━━━━━ PASSAGE FOR REVIEW ━━━━━

A recent example illustrates the power of this approach:
Cloudflare's WAF (web application firewall) basically generates
Lua code for the (highly non-linear) maze of firewall rules. An
incoming attack triggers certain rules and the corresponding paths
are turned into linearized traces. These can be heavily optimized
by LuaJIT, much more so than you could ever hope to do with a
static compiler.
When a different attack wave is started, it'll spawn different
traces -- i.e. the generated code dynamically adapts to the
specific attacks.
The result is a much higher firewall throughput than you might be
able to achieve with a data-driven or a static compilation
approach. This directly equates into money saved on machines
needed to handle the load.
Added to that is the fact that the WAF configuration (which is automatically generated Lua code) is different for each customer and so we rely heavily on caching and JITing to get the performance.
The bottom line is that LuaJIT is very fast and very flexible.
Wow I'd need some evidence to believe JIT can do a better job than a 'static' compiler. What can JIT do to optimize 'much more so'? How about a little more? If you know some common conditional jump stats you can do slightly better. Is there anything else?
A static compiler has to generate code that handles every possible path through the code. This tends to pessimize code downstream of a control flow merge point, because such code has to be compiled assuming it can be reached via multiple paths. A trace compiler can compile only the paths that are actually taken on a given workload, and compile the (dynamically) uncommon cases into exits to the interpreter.
The firewall rule example Mike Pall gives is a pretty good one. You have code that has many different paths through it, but only specific ones are triggered, dynamically, by a particular attack. Those can be compiled into traces that assume the other paths are not taken (except to guard the possible control flow splits with trace exits). This can allow an optimizer to make much more aggressive assumptions on the actually-taken paths.
"Contrary to intuition, we demonstrate that it is possible to use a piece of software to improve the performance of a native, statically optimized program binary, while it is executing. Dynamo not only speeds up real application programs, its performance improvement is often quite significant."

━━━━━

**ASSIGNED TASK**.
Using the thread on LuaJIT and Cloudflare's firewall, answer these short questions.
(a) In what language is the code that Cloudflare's WAF generates?
(b) For whom is the WAF configuration said to be different?
(c) Into what does a trace compiler compile the dynamically uncommon cases?

━━━━━ DATA EXTRACT ━━━━━

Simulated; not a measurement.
{"series": "Adsorption of the compounds MMe3 on θ-TaN(0001), with a full layer of NH in the places of the next N", "what_changes": "the central atom M", "about": "These values are gathered from the members' own records, and the series may have further members that aren't given here. A pair of members is compared in the methods that have both. The methods disagree on it if two put it in opposite orders, each by more than any stated margin, and it's otherwise too close to tell if one is within that margin. Signs are counted likewise. A percentage is null where the mean size is within the margin. Agreement between methods doesn't show that they're right.", "quantities": [{"quantity": "adsorption energy, in eV", "methods_and_checks": ["Plane-wave PAW DFT, with one adsorbate in a periodic slab's cell. A learned potential proposed the poses, r²SCAN+rVV10 relaxed the best, and the other functionals took its lowest structure, which they relaxed again on metals and left as it was elsewhere, so another form may be lower in them. Each value is for the lowest structure found in which the adsorbate stays whole, counted from the clean slab and the free adsorbate, and is negative for binding. A member that reacted in every start has no such value, and is missing. Reactions weren't searched for and no barrier was calculated, so a member with no remark on a lower product may be only metastable too. Members can also differ in their cell, as each one's coverage shows, and unlike surfaces in their slab's thickness and in how fully they're ended."], "members": [{"member": "AlMe3", "note": "1.1 per nm²; Al bonded to the surface's N at 2.05 Å; counted from the monomer, though its vapour can be largely dimers; its class is unchecked against measurements", "r²SCAN+rVV10": -0.9, "rev-vdW-DF2": -0.67, "vdW-DF2": -0.37}, {"member": "GaMe3", "note": "1.1 per nm²; no bond to the surface; its class is unchecked against measurements", "r²SCAN+rVV10": -0.62, "rev-vdW-DF2": -0.5, "vdW-DF2": -0.52}, {"member": "InMe3", "note": "1.1 per nm²; no bond to the surface; its class is unchecked against measurements", "r²SCAN+rVV10": -0.73, "rev-vdW-DF2": -0.56, "vdW-DF2": -0.58}], "agreement": {"margin": 0.05, "all methods": {"on_each_member's_sign": {"agree": 3, "disagree": 0}, "on_each_pair's_order": {"agree": 1, "disagree": 2}}, "rev-vdW-DF2 against r²SCAN+rVV10": {"on_each_member's_sign": {"agree": 3, "disagree": 0}, "on_each_pair's_order": {"agree": 3, "disagree": 0}, "mean_difference": 0.173, "mean_absolute_difference_as_percent_of_the_mean_size": 23.1, "mean_absolute_difference_in_changes_between_members_as_percent_of_their_mean_size": 39.3}, "vdW-DF2 against r²SCAN+rVV10": {"on_each_member's_sign": {"agree": 3, "disagree": 0}, "on_each_pair's_order": {"agree": 1, "disagree": 2}, "mean_difference": 0.26, "mean_absolute_difference_as_percent_of_the_mean_size": 34.7, "mean_absolute_difference_in_changes_between_members_as_percent_of_their_mean_size": 153.6}}}]}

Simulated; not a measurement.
{"formula": "Sr2AuP", "space_group": "R3m", "property": "band gap", "method": {"name": "HSE06, without phonons or spin–orbit coupling, but for the values that name the coupling", "program": "dft", "known_error": "In our tests on 27 semiconductors to which it gave under 1 eV, HSE06 missed the measured gap by 0.2 eV on average."}, "notes": ["The change that spin–orbit coupling makes to the gap is from HSE06 made self-consistent with it.", "In our tests on 16 gaps under 4 eV, HSE06 with the coupling was 0.2 eV narrower than measured on average, and it can be 1 eV narrower in an ionic crystal.", "Coordinates of k are in the reciprocal axes of the conventional cell."], "values": {"band_gap_eV": 0.84, "gap_type": "indirect", "valence_top_at": "Γ", "conduction_bottom_at": "zone-boundary point k = (0, 0.5, 1)", "least_direct_gap_eV": 0.97, "least_direct_gap_at": "zone-boundary point k = (0, 0.5, 1)", "band_gap_with_spin_orbit_eV": 0.78, "least_direct_gap_with_spin_orbit_eV": 0.93}, "structure": {"cell": {"a": 4.412, "c": 22.196}, "sites": [["Sr", "3a", 0, 0, 0], ["Sr", "3a", 0, 0, 0.1923], ["Au", "3a", 0, 0, 0.4302], ["P", "3a", 0, 0, 0.5953]], "relaxed_in": "r²SCAN+rVV10", "starting_structure": "a calculated one from the Alexandria database"}, "ground_state": {"method": "r²SCAN+rVV10", "program": "dft", "energy_above_hull_meV_per_atom": 128, "band_gap_eV": 0.51, "band_gap_with_spin_orbit_eV": 0.45, "magnetic_order": "none"}, "notes_on_the_results": {"notes": ["The remaining notes are on the crystal's structure and ground state.", "Another structure of this formula, one from Alexandria in space group P2_1/m, lies 91 meV per atom below the crystal."]}, "run_times": {"this_property": ["HSE06 single point with band energies (4 atoms, 108 k-points, bands at 2 k-points): 17 s on 16 vCPUs (Intel Xeon).", "HSE06 single point (4 atoms, 32 k-points): 9 s on 16 vCPUs (Intel Xeon).", "HSE06+SOC single point (4 atoms, 32 k-points): 40 s on 16 vCPUs (Intel Xeon).", "Together these used 18 vCPU-minutes."]}}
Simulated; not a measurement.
{"formula": "YFe2O4", "space_group": "P-1", "property": "band gap", "method": {"name": "HSE06, without phonons or spin–orbit coupling", "program": "dft", "known_error": "In our tests on 44 magnetic insulators of 3d metals, HSE06 missed the measured gap, mostly an edge of absorption, by 0.7 eV on average, and was usually too wide."}, "notes": ["Whether the gap is direct is judged in the zone of the magnetic cell, which is twice as large as the crystal's primitive cell and folds its bands.", "The remaining notes are on the crystal's structure and ground state.", "r²SCAN+U can choose the wrong magnetic order, or give one to a crystal that really has none."], "caution": "The crystal's structure or ground state is in some doubt; see the notes after the results.", "structure": {"cell": {"a": 3.469, "b": 6.06, "c": 8.696, "alpha": 104.58, "beta": 89.83, "gamma": 90.34}, "sites": [["Y", "1a", 0, 0, 0], ["Y", "1e", 0.5, 0.5, 0], ["Fe", "2i", 0.0061, 0.2118, 0.6383], ["Fe", "2i", 0.5011, 0.71, 0.6431], ["O", "2i", 0.0004, 0.7122, 0.1302], ["O", "2i", 0.0132, 0.881, 0.6086], ["O", "2i", 0.4997, 0.7869, 0.8797], ["O", "2i", 0.4963, 0.6407, 0.3787]], "relaxed_in": "r²SCAN+U (U = 2.5 eV on Fe)", "starting_structure": "a calculated one from the Materials Project"}, "values": {"band_gap_eV": 1.85, "gap_type": "direct", "least_direct_gap_eV": 1.85, "sizes_of_the_largest_moments_within_atomic_spheres_μB": {"Fe": 3.91, "O": 0.2}}, "ground_state": {"method": "r²SCAN+U", "program": "dft", "energy_above_hull_meV_per_atom": 39, "band_gap_eV": 1.33, "magnetic_order": "antiferromagnetic"}, "notes_on_the_results": {"notes": ["The remaining notes are on the crystal's structure and ground state.", "The crystal's structure is within 0.1 Å of space group P2/m.", "The lowest calculated mixture of competing phases rests on the fitted energy of Fe, with which that metal's compounds are usually off by 0.1 eV for each of its atoms, and seldom by over 0.3. Alloys and other metal-rich compounds of Fe are left out in r²SCAN+U, and one of them might lower the mixture."]}, "run_times": {"this_property": ["HSE06 single point with band energies (28 atoms, 30 k-points, bands at 8 k-points, spin-polarised): 2.9 min on 16 vCPUs (AMD EPYC)."]}}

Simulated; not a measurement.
{"formula": "KTl2BrF2", "space_group": "P2_1/m", "property": "band gap", "method": {"name": "HSE06, without phonons or spin–orbit coupling, but for the values that name the coupling", "program": "dft", "known_error": "In our tests on ten halides of Tl or Pb, HSE06 without spin–orbit coupling missed the measured gap by 0.3 eV on average, either way."}, "notes": ["HSE06's band edges were sought on its k-mesh, at points where the ground state's bands lie at or near their edges, and where its own levels pointed to a narrower gap. So a place that symmetry doesn't fix is usually taken from those bands, and is only rough.", "The change that spin–orbit coupling makes to the gap is from HSE06 made self-consistent with it.", "In our tests on five halides of Tl or Pb, HSE06's gap with the coupling was 0.4 to 1.0 eV narrower than the measured one.", "Coordinates of k are in the reciprocal axes of the conventional cell."], "caution": "The crystal's structure or ground state is in some doubt; see the notes after the results.", "structure": {"cell": {"a": 7.097, "b": 6.162, "c": 7.21, "beta": 106.11}, "sites": [["K", "2e", 0.1605, 0.25, 0.4529], ["Tl", "2e", 0.0709, 0.25, 0.9463], ["Tl", "2e", 0.5865, 0.25, 0.195], ["Br", "2e", 0.6513, 0.25, 0.674], ["F", "4f", 0.1396, 0.5067, 0.7268]], "relaxed_in": "r²SCAN+rVV10", "starting_structure": "a calculated one from the Alexandria database"}, "values": {"band_gap_eV": 3.49, "gap_type": "indirect", "valence_top_at": "zone-boundary point k = (0.5, 0, −0.5)", "conduction_bottom_at": "near k = (0.01, 0.19, −0.42)", "least_direct_gap_eV": 3.8, "least_direct_gap_at": "zone-boundary point k = (0.5, 0, −0.5)", "band_gap_with_spin_orbit_eV": 3.33, "least_direct_gap_with_spin_orbit_eV": 3.55}, "ground_state": {"method": "r²SCAN+rVV10", "program": "dft", "energy_above_hull_meV_per_atom": 28, "band_gap_eV": 3.11, "band_gap_with_spin_orbit_eV": 2.94, "magnetic_order": "none"}, "notes_on_the_results": {"notes": ["The remaining notes are on the crystal's structure and ground state.", "The crystal's strongest bonds, judged by their lengths, formed layers before its relaxation, and now form a three-dimensional network."]}, "run_times": {"this_property": ["HSE06 single point with band energies, 2 runs (12 atoms): 17 s (3×3×3 k-mesh, bands at 5 k-points) and 23 s (18 k-points, bands at 2 k-points) on 16 vCPUs (Intel Xeon).", "HSE06+SOC single point with band energies (12 atoms, 18 k-points, bands at 2 k-points): 1.9 min on 16 vCPUs (Intel Xeon).", "Together these used 40 vCPU-minutes."]}}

━━━━━

**YOUR SOLUTION**.
(a) Lua
(b) Each customer
(c) Exits to the interpreter